The case concerned four sub-leases between the parties for separate floors of an office block in Paddington, London. Rent was payable in advance on the usual quarter days. The reddendum in clause 2 stated that the basic rent should be paid ‘yearly and proportionately for any part of a year by equal quarterly instalments on the Quarter Days’. The break clause allowed the lessee to terminate the lease on 24 January 2012. To activate the break clause, the lessee had to give six months’ notice, there had to be no arrears of rent or VAT on rent, and a premium had to be paid. There was no express term entitling the lessee to be repaid any sum by way of rent that he or she had paid in excess of what was due for periods prior to the break date.

M&S complied with the conditions of the break clause, paying the rent for the quarter on 25 December 2011. The lease came to an end on 24 January 2012. M&S demanded repayment of the rent paid in advance for the period from 25 January to 24 March 2012 (the broken period). At first instance Morgan J held that there was an implied term that the lessor would repay the rent paid in respect of the broken period.
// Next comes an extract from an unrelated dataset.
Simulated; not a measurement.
{"material": "amorphous Ti₃₉Zr₃₂W₂₉", "nominal_atomic_percent": {"Ti": 39.0, "W": 29.0, "Zr": 32.0}, "how_its_cells_were_made": "The learned potential PET-MAD-S 1.6 cooled 6 melts of about 100 atoms (starting temperature 2100 to 2500 K) at 17 to 50 K/ps, with its pressure corrected to DFT's, to 45% of their starting temperature, and then to 300 K in a few ps. VASP, in r²SCAN at one k-point, without spin, then relaxed each glass's atoms and volume at 0 K. So fast a quench leaves more disorder than a real glass has, and the composition may really crystallise or unmix.", "cell": "Number 6 of 6. One cell's values scatter about the glass's.", "atoms_in_the_cell": {"Ti": 39, "W": 29, "Zr": 32}, "structure": {"method": "A learned potential's quench, relaxed in r²SCAN by VASP.", "cubic_cell_side_angstrom": 12.352, "positions_angstrom": {"Ti": [[9.45, 1.02, 2.75], [0.19, 11.19, 11.18], [8.63, 8.62, 5.95], [10.84, 6.13, 4.12], [5.52, 5.27, 9.28], [2.03, 1.74, 5.14], [5.62, 10.17, 9.75], [11.7, 5.43, 6.53], [1.46, 6.8, 5.18], [1.3, 2.57, 10.4], [10.3, 10.68, 6.68], [1.78, 0.25, 9.05], [10.86, 9.08, 0.36], [11.19, 9.21, 9.54], [3.62, 5.12, 4.18], [4.94, 4.03, 6.64], [5.99, 6.4, 5.01], [8.4, 10.99, 4.76], [5.51, 8.47, 12.07], [0.83, 4.99, 3.05], [8.9, 2.26, 10.4], [9.4, 8.3, 3.2], [3.81, 1.15, 7.22], [10.93, 3.93, 1.95], [7.09, 5.92, 0.16], [2.91, 5.2, 1.34], [2.56, 2.73, 2.53], [5.04, 6.95, 2.08], [1.82, 9.55, 4.08], [1.39, 9.86, 8.81], [11.9, 4.4, 9.0], [9.95, 6.34, 0.91], [6.66, 12.03, 2.76], [11.16, 4.19, 11.52], [3.7, 3.39, 9.21], [8.71, 6.04, 5.63], [5.4, 4.11, 1.93], [6.89, 7.56, 9.7], [0.11, 3.42, 4.88]], "W": [[0.96, 8.43, 11.03], [7.06, 4.02, 5.11], [4.63, 5.62, 11.74], [3.46, 3.15, 12.0], [7.09, 5.78, 7.49], [0.9, 3.54, 0.61], [5.65, 11.56, 12.23], [7.25, 2.49, 2.67], [7.16, 0.11, 10.05], [1.06, 9.68, 1.24], [11.26, 6.69, 10.72], [11.41, 1.59, 9.84], [2.99, 7.72, 0.15], [0.38, 6.55, 0.67], [11.39, 11.8, 1.28], [9.01, 8.03, 11.06], [7.79, 8.23, 1.22], [8.68, 3.59, 0.66], [7.61, 10.15, 11.7], [11.15, 1.7, 0.09], [2.34, 7.37, 2.68], [12.3, 1.78, 2.67], [8.88, 10.69, 1.84], [11.65, 11.73, 8.51], [12.1, 7.91, 2.8], [2.67, 8.81, 6.65], [3.87, 6.41, 6.89], [4.07, 8.08, 4.53], [3.71, 10.84, 8.04]], "Zr": [[1.79, 0.65, 0.32], [1.29, 11.41, 6.31], [7.88, 5.59, 2.82], [9.16, 0.68, 7.96], [8.14, 0.71, 0.42], [4.89, 1.96, 4.48], [1.81, 12.09, 3.13], [11.72, 8.46, 6.02], [6.37, 11.7, 7.2], [11.29, 10.44, 3.63], [8.38, 9.93, 8.69], [4.66, 1.13, 1.52], [9.86, 11.58, 10.91], [1.88, 5.44, 10.77], [9.44, 3.68, 7.47], [4.33, 11.14, 4.99], [9.78, 6.97, 8.21], [0.91, 7.0, 8.27], [4.37, 0.76, 10.14], [5.74, 8.63, 7.01], [6.6, 9.08, 3.74], [11.13, 0.67, 5.08], [9.72, 3.39, 4.39], [2.09, 4.27, 6.87], [3.69, 7.9, 9.54], [6.26, 2.91, 11.56], [4.04, 9.94, 2.0], [7.72, 1.37, 5.38], [6.65, 2.52, 8.31], [0.07, 2.05, 7.34], [8.55, 5.05, 10.27], [3.08, 10.45, 11.31]]}}, "density": {"method": "The volume that VASP's r²SCAN gave after the learned potential's quench.", "known_error": "Against 31 measured amorphous metals it was 3% high on average, and its root-mean-square error in a change was 9%.", "g_per_cm3": 8.92}, "resistivity": {"method": "Calculated by the Kubo–Greenwood formula, in r²SCAN without spin, by our plane-wave PAW DFT code, at 500 eV on a shifted 3×3×3 mesh. The formula's delta function is broadened to a half-width of 0.1 eV at 1/e of its height. The conductivity is averaged over the axes. The structure is VASP's relaxed one, with no thermal motion, so the temperature enters only by the Fermi function. Spin–orbit coupling, localisation beyond the cell, and a real sample's impurities, voids and surfaces are left out.", "known_error": "It narrowly missed our bar on 93 measured amorphous metals with under 40% of Mn, Fe and Co. It was about 10% low on average, and the root-mean-square error of the logarithm was 26% (32% among films), against 53% for one constant. By a split made afterwards, the 71 that are based on transition metals give 21% against 28%, with 83% of clearly different pairs in the right order, where our bar is 85%. All ten that measure over 300 µΩ cm came out at 0.4 to 0.7 of that. Only one of the 93 held nitrogen, and none was a boride or phosphide of an early transition metal.", "at_300_k_microohm_cm": 155.0, "at_other_broadenings_microohm_cm": {"0.05 eV": 159.0, "0.2 eV": 151.0, "0.4 eV": 143.0}, "notes_on_the_results": {"cautions": ["Among the checked alloys that were calculated at 100 to 200 µΩ cm, one constant did as well as this method (22%), so a small difference from another such alloy may not be real."]}}, "density_of_states": {"method": "Our sums over the same levels, in r²SCAN without spin, by our plane-wave PAW DFT code, each broadened by exp(−x²/s²) with s = 0.15 eV, and counting both spins.", "known_error": "It wasn't checked against measurements. A measured Sommerfeld coefficient is larger than the bare one, by the electrons' coupling to vibrations and spins.", "at_the_fermi_level_per_ev_and_atom": 1.1}, "run_times": ["r²SCAN ground state and Kubo–Greenwood sums in our DFT code (100 atoms): 358 s on 16 vCPUs (AMD EPYC)."]}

Arden LJ, with whom Jackson and Fulford LJJ agreed, held that there was no such implied term. Following A.G. of Belize v Belize Telecom [2009] 1 WLR 1988, the starting point was that if there was no express term, none would be implied. The court will not imply a term as a matter of interpretation unless it is necessary that the agreement should contain such a term to achieve the parties’ express agreement, purposively construed against the admissible background.

Rent is not simply a payment to the lessor for the use and occupation of the premises: it is also used as a yardstick for compensating a party for some loss that he incurs by entering into a lease. When the parties signed up to the lease it would have been obvious that rent would have to be paid on the last quarter day in full for a period that went beyond the break date. The parties could easily have added a clause to the effect that the lessor was to repay any rent paid for the broken period. The point that such a clause could have been included expressly so easily might even be a factor against its implication.

Practitioners should consider the following points:

  • When drafting a break clause, consider what is to happen to rent and other payments made before the lease comes to an end. Is the lessor going to repay them on an apportionment basis? If so, include this expressly in the lease.
  • It was re-emphasised that Belize will not allow courts to imply terms simply because they are ‘reasonable’. If a term is not included in an agreement, the starting point is that the term should not be implied. Courts will be increasingly loyal to the parties’ agreement.
  • Given this, each lease should be considered separately. Consider the requirements and effect of each break clause carefully.